Sunday, January 27, 2013

Day 149 - Inadequacy – Self Created Reading Difficulties

this is continuing my previous blogs
Day 143 – Inadequacy
Day 144 - Inadequacy - a child gymnast
Day 145 - Inadequacy - Child's Play
Day 147 - Inadequacy - forgiving childhood play time
Day 148 - Inadequacy - Reading difficulties

I forgive myself for accepting and allowing myself to enjoy reading as a child, but then create a resistance towards reading during school, as I didn't enjoy being forced to read, and thus have created myself as a character of not reading well, not realizing the self sabotage I have been participating in through doing so, as within time I have believed this character to be me, thus, I forgive myself for accepting and allowing myself to compromise myself and sabotage myself within spitefulness towards teachers and the schooling system, not realizing that I am not punishing them by not reading but am only punishing myself


I forgive myself for accepting and allowing myself to create an idea that reading is for geeks as a point of justification to not read, as another form of separation between me and reading, and thus to resist and avoid reading as I didn't want to be associated with being a geek, within this I forgive myself for accepting and allowing myself to act within a starting point of wanting to be accepted with "the cool kids" and thus, not realizing tat I have created the idea in my mind where I connected reading with not being accepted, and thus have allowed my fear of rejection to direct me and within this to sabotage myself and compromise myself, as I realize now that reading is the most valuable skill ne can have as it enhances ones vocabulary which is directly related to ones ability to express ones self, and thus, I forgive myself for accepting and allowing myself to not consider the simple / physical common sense within reality but instead have allowed myself to be directed by fears, desires, spitefulness and social conformity


I forgive myself for accepting and allowing myself to accumulate ideas and beliefs of me being a bad reader and thus believing them to be true as the definition of who I am , to such an extent that when I am faces with articles to read I experience myself going into overwhelming ness and stress, as a form of panic within speaking to myself in my mind the back chat that "it is too much for me to read", as I scroll down and see how many pages I must read, thus I forgive myself for accepting and allowing myself to create and exist within fear of words, as all it is is words on paper (or screen) and is by no physical mean scary or dangerous, yet I have allowed myself to exist within and as the character of "I can't read well" that I have created a fear of reading, not realizing that if I eliminate the fear all that is left is words constructed in sentenses and paragraphs to form an idea / concept, within this, I forgive myself for accepting and allowing myself to fear not being able to understand the content of the article / paragraph, as well as fear of not reading fast enough, and thus, every time I sit down to read I have accepted and allowed this back chat and self doubt to come up where instead of supporting myself in focusing and going through the words, sentences, paragraphs, article I panic and all my attention is directed to my fear and self belief that it's too much for me, and then create and manifest that which I fear, as I cannot practically read as long as I am in my mind thinking thoughts and talking with myself as back chat.

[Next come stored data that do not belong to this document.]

Relaxed structures from a DFT study of these cases:
- tricarbonyl(trimethylenemethane)ruthenium adsorbed on a full inhibitor layer of 3-hexyne (bound by hexyne → C6H9* + H*; 2.6 per nm²) on bare C54-TiSi2(001)
- the reaction Ru(tmm)(CO)3 → Ru(tmm)(CO)2* + CO* (Ru(tmm)(CO)3 = tricarbonyl(trimethylenemethane)ruthenium) at a full inhibitor layer of 3-hexyne (bound by hexyne → C6H9* + H*; 2.6 per nm²) on bare C54-TiSi2(001)
- tricarbonyl(trimethylenemethane)ruthenium adsorbed on a full inhibitor layer of 3-hexyne (bound by hexyne → C6H9* + H*; 2.6 per nm²), less one molecule per cell, on bare C54-TiSi2(001)
- the reaction Ru(tmm)(CO)3 → Ru(tmm)(CO)2* + CO* (Ru(tmm)(CO)3 = tricarbonyl(trimethylenemethane)ruthenium) at a full inhibitor layer of 3-hexyne (bound by hexyne → C6H9* + H*; 2.6 per nm²), less one molecule per cell, on bare C54-TiSi2(001)

They can include metastable forms and reference structures, such as a clean host or a free molecule. Learned potentials proposed many of the starting structures, and made any amorphous part.

A slab (C25H36O3RuSi64Ti32), relaxed in r2SCAN+rVV10 with the first 48 atoms held:
161
Lattice="12.5473 0 0 -1.763 12.492 0 0 0 27.5" pbc="T T F"
Si 4.962 0.254 6
Ti 2.242 0.781 6
Si 12.07 1.307 6
Si 9.447 1.816 6
Ti 6.727 2.342 6
Si 4.008 2.869 6
Si 1.384 3.377 6
Ti 11.212 3.904 6
Si 8.493 4.43 6
Si 5.869 4.939 6
Ti 3.15 5.465 6
Si 0.43 5.992 6
Si 10.354 6.5 6
Ti 7.634 7.027 6
Si 4.915 7.553 6
Si 2.292 8.062 6
Ti -0.428 8.588 6
Si 9.4 9.115 6
Si 6.776 9.623 6
Ti 4.057 10.15 6
Si 1.338 10.676 6
Si -1.286 11.184 6
Ti 8.542 11.711 6
Si 5.822 12.238 6
Ti 0 0 8.127
Si 9.828 0.527 8.127
Si 7.204 1.035 8.127
Ti 4.485 1.562 8.127
Si 1.765 2.088 8.127
Si 11.689 2.596 8.127
Ti 8.97 3.123 8.127
Si 6.25 3.65 8.127
Si 3.627 4.158 8.127
Ti 0.907 4.684 8.127
Si 10.735 5.211 8.127
Si 8.112 5.719 8.127
Ti 5.392 6.246 8.127
Si 2.673 6.773 8.127
Si 0.049 7.281 8.127
Ti 9.877 7.808 8.127
Si 7.158 8.334 8.127
Si 4.534 8.842 8.127
Ti 1.815 9.369 8.127
Si -0.905 9.896 8.127
Si 9.019 10.404 8.127
Ti 6.299 10.931 8.127
Si 3.58 11.457 8.127
Si 0.956 11.965 8.127
Si 3.533 0.528 10.219
Si 9.982 4.212 10.238
Si 1.821 5.72 10.249
Ti -0.845 6.265 10.236
Si 10.832 8.855 10.246
Ti 0.03 10.933 10.231
Ti 6.275 0.013 10.277
Si 0.82 1.095 10.281
Si 8.002 2.091 10.299
Si 5.428 2.594 10.328
Ti 2.683 3.13 10.275
Si -0.024 3.626 10.306
Si 4.442 5.199 10.257
Si 8.969 6.78 10.311
Si 6.367 7.218 10.295
Ti 3.606 7.798 10.258
Si 0.944 8.333 10.292
Ti 8.08 9.323 10.267
Si 5.377 9.884 10.289
Si 2.754 10.372 10.298
Si 9.834 11.491 10.256
Si 7.212 11.916 10.252
Ti 10.697 1.64 10.399
Ti 7.23 4.645 10.37
Si -0.345 12.37 12.206
Si 3.088 1.668 12.298
Si -0.29 4.905 12.301
Si 3.969 6.372 12.31
Si 0.357 9.555 12.324
Si 11.009 0.226 12.392
Ti 8.397 0.619 12.4
Si 5.453 1.184 12.421
Si 8.443 3.299 12.377
Si 2.2 4.488 12.422
Si 6.336 5.857 12.417
Ti 1.423 7.034 12.437
Si 11.338 7.67 12.355
Si 8.96 8.208 12.416
Ti 5.914 8.52 12.405
Si 7.714 10.604 12.388
Si 4.73 11.149 12.386
Ti 2.142 11.635 12.375
Ti 4.705 3.8 12.481
Ti 9.604 5.601 12.467
Si 3.391 9.03 12.498
Ti 10.411 10.328 12.461
Ti 0.434 2.25 12.633
Si 10.767 3.351 13.242
C 10.738 12.219 13.358
H 6.882 9.821 13.503
H 5.632 11.828 13.488
C 7.614 2.209 13.673
H 3.139 4.02 13.665
C 6.157 2.283 13.763
C 6.975 6.928 13.821
C 8.412 7.063 13.751
C 2.21 8.703 13.936
C 1.438 9.931 13.852
O 10.702 11.151 14.23
H 9.04 0.638 14.261
H 10.035 5.827 14.507
H 1.348 1.154 14.63
C 1.414 11.098 14.604
H 0.482 11.662 14.592
C 8.407 1.498 14.726
C 5.435 2.967 14.716
H 4.383 2.706 14.833
H 5.105 7.158 14.785
C 6.143 7.48 14.772
C 9.279 6.594 14.886
H 10.751 8.198 15.04
H 9.249 2.092 15.085
H 2.846 7.082 15.186
C 1.22 1.981 15.325
C 0.07 4.836 15.322
O 0.65 5.836 15.313
C 2.622 8.151 15.295
H 2.108 2.586 15.474
Ru 11.849 3.155 15.522
H 7.057 4.107 15.534
H 4.424 0.041 15.587
H 11.677 0.225 15.563
H 6.796 0.297 15.56
H 8.656 6.002 15.562
H 3.564 8.609 15.626
C 10.115 7.591 15.688
H 7.505 8.867 15.677
H 3.281 10.884 15.671
C 2.37 11.484 15.699
C 6.019 3.861 15.763
H 5.454 4.793 15.839
C 7.664 0.866 15.893
C 6.607 8.301 15.931
H 0.568 8.126 16.01
H 9.47 8.269 16.246
H 5.833 9.005 16.247
C 11.736 1.01 16.303
H 8.33 0.191 16.434
C 10.272 3.715 16.367
H 10.756 7.065 16.4
C 1.567 8.341 16.386
C 0.418 1.704 16.501
H 7.327 1.635 16.588
H 1.921 11.391 16.694
H 5.992 3.393 16.754
H 6.842 7.673 16.799
H 1.563 9.359 16.767
O 9.337 4.017 16.971
H 11.076 0.918 17.159
H 1.763 7.669 17.224
C 0.394 2.766 17.447
H 1.27 3.391 17.567
H -0.272 2.701 18.298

Thus, I forgive myself for not accepting and allowing myself to stop the back chat and simply focus on the reading, within realizing that only through actually reading will I be able to understand and walk through the entire text, where as, as long as I participate in the mind I am distracting myself and sabotaging myself from simply sitting and reading physically


I forgive myself for accepting and allowing myself to resent my friends when they would discuss books they have read because within such conversations, I experienced myself excluded as I have not read the books sand believed I couldn't contribute to the conversation as an equal, I forgive myself for accepting and allowing myself to create an idea and a high value around reading and define it as a symbol of intelligence and belonging to certain circles, and thus have experienced myself as inadequate and an outsider once I realized that everyone around me is a "reader", I forgive myself for accepting and allowing to resent my reader friends instead of facing myself within it and realizing that I actually resent myself for making the decision to stop reading for all the "wrong" reasons as I have stopped reading within the starting point of spitefulness and fear


I forgive myself for not accepting and allowing myself to see the inevitable, where one side of the polarity will always "invite" the other side of the polarity, as within the physical law of balance, and thus I have not realized that through creating a resistance towards reading in order to fit in, I have also created and am responsible for the outflow / consequence as manifesting that which I resist, as actually experiencing myself being excluded due to not reading, the very tactic I used for the opposite result.